Give back the material word for word, every line included.

» Source material
○ ○ ○

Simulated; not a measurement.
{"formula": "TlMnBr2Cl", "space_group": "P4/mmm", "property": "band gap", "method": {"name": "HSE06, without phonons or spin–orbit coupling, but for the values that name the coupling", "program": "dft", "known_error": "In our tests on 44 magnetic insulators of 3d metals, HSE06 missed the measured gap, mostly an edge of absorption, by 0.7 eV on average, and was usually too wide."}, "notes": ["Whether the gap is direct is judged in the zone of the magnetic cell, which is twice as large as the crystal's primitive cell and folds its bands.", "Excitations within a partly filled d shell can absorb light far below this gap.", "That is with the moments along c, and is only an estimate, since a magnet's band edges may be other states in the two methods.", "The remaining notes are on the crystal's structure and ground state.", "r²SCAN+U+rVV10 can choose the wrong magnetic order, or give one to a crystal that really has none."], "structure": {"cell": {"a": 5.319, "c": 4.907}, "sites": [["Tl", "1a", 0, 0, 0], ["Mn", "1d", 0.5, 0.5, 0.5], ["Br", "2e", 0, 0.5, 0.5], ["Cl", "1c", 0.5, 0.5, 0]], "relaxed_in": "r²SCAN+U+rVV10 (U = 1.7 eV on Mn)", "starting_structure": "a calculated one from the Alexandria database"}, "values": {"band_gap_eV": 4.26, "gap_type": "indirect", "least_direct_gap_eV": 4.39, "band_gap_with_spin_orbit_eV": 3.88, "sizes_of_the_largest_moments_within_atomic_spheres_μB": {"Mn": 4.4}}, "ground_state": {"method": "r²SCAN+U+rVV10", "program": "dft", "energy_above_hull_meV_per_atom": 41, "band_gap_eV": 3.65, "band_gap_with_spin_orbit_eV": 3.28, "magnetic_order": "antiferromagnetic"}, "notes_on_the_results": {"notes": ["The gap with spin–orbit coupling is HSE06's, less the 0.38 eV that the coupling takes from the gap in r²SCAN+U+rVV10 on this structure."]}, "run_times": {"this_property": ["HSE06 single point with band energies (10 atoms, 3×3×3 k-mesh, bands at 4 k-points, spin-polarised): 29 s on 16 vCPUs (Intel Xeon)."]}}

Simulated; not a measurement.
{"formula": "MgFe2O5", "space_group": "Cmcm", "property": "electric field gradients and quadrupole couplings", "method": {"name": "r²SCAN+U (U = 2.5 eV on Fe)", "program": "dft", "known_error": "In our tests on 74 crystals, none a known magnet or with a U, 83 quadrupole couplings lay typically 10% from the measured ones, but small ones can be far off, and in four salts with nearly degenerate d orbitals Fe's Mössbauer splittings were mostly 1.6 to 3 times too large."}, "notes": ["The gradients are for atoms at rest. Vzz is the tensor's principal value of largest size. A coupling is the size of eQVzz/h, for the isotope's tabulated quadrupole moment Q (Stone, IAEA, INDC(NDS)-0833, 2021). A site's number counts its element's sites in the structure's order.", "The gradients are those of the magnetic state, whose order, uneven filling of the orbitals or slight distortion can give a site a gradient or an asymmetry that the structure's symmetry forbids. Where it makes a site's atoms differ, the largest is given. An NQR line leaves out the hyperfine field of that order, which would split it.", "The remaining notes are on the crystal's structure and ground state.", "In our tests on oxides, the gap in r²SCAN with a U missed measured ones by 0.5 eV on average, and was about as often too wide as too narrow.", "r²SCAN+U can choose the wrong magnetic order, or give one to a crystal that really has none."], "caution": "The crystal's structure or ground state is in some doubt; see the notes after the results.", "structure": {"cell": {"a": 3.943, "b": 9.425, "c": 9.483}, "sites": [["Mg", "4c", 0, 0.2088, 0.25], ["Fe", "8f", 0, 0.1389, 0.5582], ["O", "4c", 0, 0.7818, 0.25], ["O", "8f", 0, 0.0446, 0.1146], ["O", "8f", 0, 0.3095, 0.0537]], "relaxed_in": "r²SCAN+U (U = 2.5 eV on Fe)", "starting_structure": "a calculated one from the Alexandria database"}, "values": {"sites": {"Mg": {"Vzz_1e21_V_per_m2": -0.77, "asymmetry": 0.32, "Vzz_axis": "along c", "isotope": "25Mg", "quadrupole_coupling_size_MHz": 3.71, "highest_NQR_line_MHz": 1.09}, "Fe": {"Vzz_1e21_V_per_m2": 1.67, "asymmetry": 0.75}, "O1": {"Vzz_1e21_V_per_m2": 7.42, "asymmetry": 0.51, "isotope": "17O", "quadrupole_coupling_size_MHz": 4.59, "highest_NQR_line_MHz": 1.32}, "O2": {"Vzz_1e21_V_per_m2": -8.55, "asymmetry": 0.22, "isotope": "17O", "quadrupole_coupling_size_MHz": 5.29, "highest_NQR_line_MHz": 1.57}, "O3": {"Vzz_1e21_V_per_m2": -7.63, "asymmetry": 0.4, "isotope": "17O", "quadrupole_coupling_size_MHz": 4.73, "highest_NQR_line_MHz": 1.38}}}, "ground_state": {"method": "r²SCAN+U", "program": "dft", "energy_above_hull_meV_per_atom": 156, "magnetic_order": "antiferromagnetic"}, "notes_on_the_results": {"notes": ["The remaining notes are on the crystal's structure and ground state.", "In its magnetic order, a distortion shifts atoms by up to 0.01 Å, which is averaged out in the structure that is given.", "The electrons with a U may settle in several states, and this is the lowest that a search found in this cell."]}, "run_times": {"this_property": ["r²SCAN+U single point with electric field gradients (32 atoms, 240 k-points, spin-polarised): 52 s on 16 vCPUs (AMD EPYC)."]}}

○ ○ ○

» Result below
Simulated; not a measurement.
{"formula": "TlMnBr2Cl", "space_group": "P4/mmm", "property": "band gap", "method": {"name": "HSE06, without phonons or spin–orbit coupling, but for the values that name the coupling", "program": "dft", "known_error": "In our tests on 44 magnetic insulators of 3d metals, HSE06 missed the measured gap, mostly an edge of absorption, by 0.7 eV on average, and was usually too wide."}, "notes": ["Whether the gap is direct is judged in the zone of the magnetic cell, which is twice as large as the crystal's primitive cell and folds its bands.", "Excitations within a partly filled d shell can absorb light far below this gap.", "That is with the moments along c, and is only an estimate, since a magnet's band edges may be other states in the two methods.", "The remaining notes are on the crystal's structure and ground state.", "r²SCAN+U+rVV10 can choose the wrong magnetic order, or give one to a crystal that really has none."], "structure": {"cell": {"a": 5.319, "c": 4.907}, "sites": [["Tl", "1a", 0, 0, 0], ["Mn", "1d", 0.5, 0.5, 0.5], ["Br", "2e", 0, 0.5, 0.5], ["Cl", "1c", 0.5, 0.5, 0]], "relaxed_in": "r²SCAN+U+rVV10 (U = 1.7 eV on Mn)", "starting_structure": "a calculated one from the Alexandria database"}, "values": {"band_gap_eV": 4.26, "gap_type": "indirect", "least_direct_gap_eV": 4.39, "band_gap_with_spin_orbit_eV": 3.88, "sizes_of_the_largest_moments_within_atomic_spheres_μB": {"Mn": 4.4}}, "ground_state": {"method": "r²SCAN+U+rVV10", "program": "dft", "energy_above_hull_meV_per_atom": 41, "band_gap_eV": 3.65, "band_gap_with_spin_orbit_eV": 3.28, "magnetic_order": "antiferromagnetic"}, "notes_on_the_results": {"notes": ["The gap with spin–orbit coupling is HSE06's, less the 0.38 eV that the coupling takes from the gap in r²SCAN+U+rVV10 on this structure."]}, "run_times": {"this_property": ["HSE06 single point with band energies (10 atoms, 3×3×3 k-mesh, bands at 4 k-points, spin-polarised): 29 s on 16 vCPUs (Intel Xeon)."]}}

Simulated; not a measurement.
{"formula": "MgFe2O5", "space_group": "Cmcm", "property": "electric field gradients and quadrupole couplings", "method": {"name": "r²SCAN+U (U = 2.5 eV on Fe)", "program": "dft", "known_error": "In our tests on 74 crystals, none a known magnet or with a U, 83 quadrupole couplings lay typically 10% from the measured ones, but small ones can be far off, and in four salts with nearly degenerate d orbitals Fe's Mössbauer splittings were mostly 1.6 to 3 times too large."}, "notes": ["The gradients are for atoms at rest. Vzz is the tensor's principal value of largest size. A coupling is the size of eQVzz/h, for the isotope's tabulated quadrupole moment Q (Stone, IAEA, INDC(NDS)-0833, 2021). A site's number counts its element's sites in the structure's order.", "The gradients are those of the magnetic state, whose order, uneven filling of the orbitals or slight distortion can give a site a gradient or an asymmetry that the structure's symmetry forbids. Where it makes a site's atoms differ, the largest is given. An NQR line leaves out the hyperfine field of that order, which would split it.", "The remaining notes are on the crystal's structure and ground state.", "In our tests on oxides, the gap in r²SCAN with a U missed measured ones by 0.5 eV on average, and was about as often too wide as too narrow.", "r²SCAN+U can choose the wrong magnetic order, or give one to a crystal that really has none."], "caution": "The crystal's structure or ground state is in some doubt; see the notes after the results.", "structure": {"cell": {"a": 3.943, "b": 9.425, "c": 9.483}, "sites": [["Mg", "4c", 0, 0.2088, 0.25], ["Fe", "8f", 0, 0.1389, 0.5582], ["O", "4c", 0, 0.7818, 0.25], ["O", "8f", 0, 0.0446, 0.1146], ["O", "8f", 0, 0.3095, 0.0537]], "relaxed_in": "r²SCAN+U (U = 2.5 eV on Fe)", "starting_structure": "a calculated one from the Alexandria database"}, "values": {"sites": {"Mg": {"Vzz_1e21_V_per_m2": -0.77, "asymmetry": 0.32, "Vzz_axis": "along c", "isotope": "25Mg", "quadrupole_coupling_size_MHz": 3.71, "highest_NQR_line_MHz": 1.09}, "Fe": {"Vzz_1e21_V_per_m2": 1.67, "asymmetry": 0.75}, "O1": {"Vzz_1e21_V_per_m2": 7.42, "asymmetry": 0.51, "isotope": "17O", "quadrupole_coupling_size_MHz": 4.59, "highest_NQR_line_MHz": 1.32}, "O2": {"Vzz_1e21_V_per_m2": -8.55, "asymmetry": 0.22, "isotope": "17O", "quadrupole_coupling_size_MHz": 5.29, "highest_NQR_line_MHz": 1.57}, "O3": {"Vzz_1e21_V_per_m2": -7.63, "asymmetry": 0.4, "isotope": "17O", "quadrupole_coupling_size_MHz": 4.73, "highest_NQR_line_MHz": 1.38}}}, "ground_state": {"method": "r²SCAN+U", "program": "dft", "energy_above_hull_meV_per_atom": 156, "magnetic_order": "antiferromagnetic"}, "notes_on_the_results": {"notes": ["The remaining notes are on the crystal's structure and ground state.", "In its magnetic order, a distortion shifts atoms by up to 0.01 Å, which is averaged out in the structure that is given.", "The electrons with a U may settle in several states, and this is the lowest that a search found in this cell."]}, "run_times": {"this_property": ["r²SCAN+U single point with electric field gradients (32 atoms, 240 k-points, spin-polarised): 52 s on 16 vCPUs (AMD EPYC)."]}}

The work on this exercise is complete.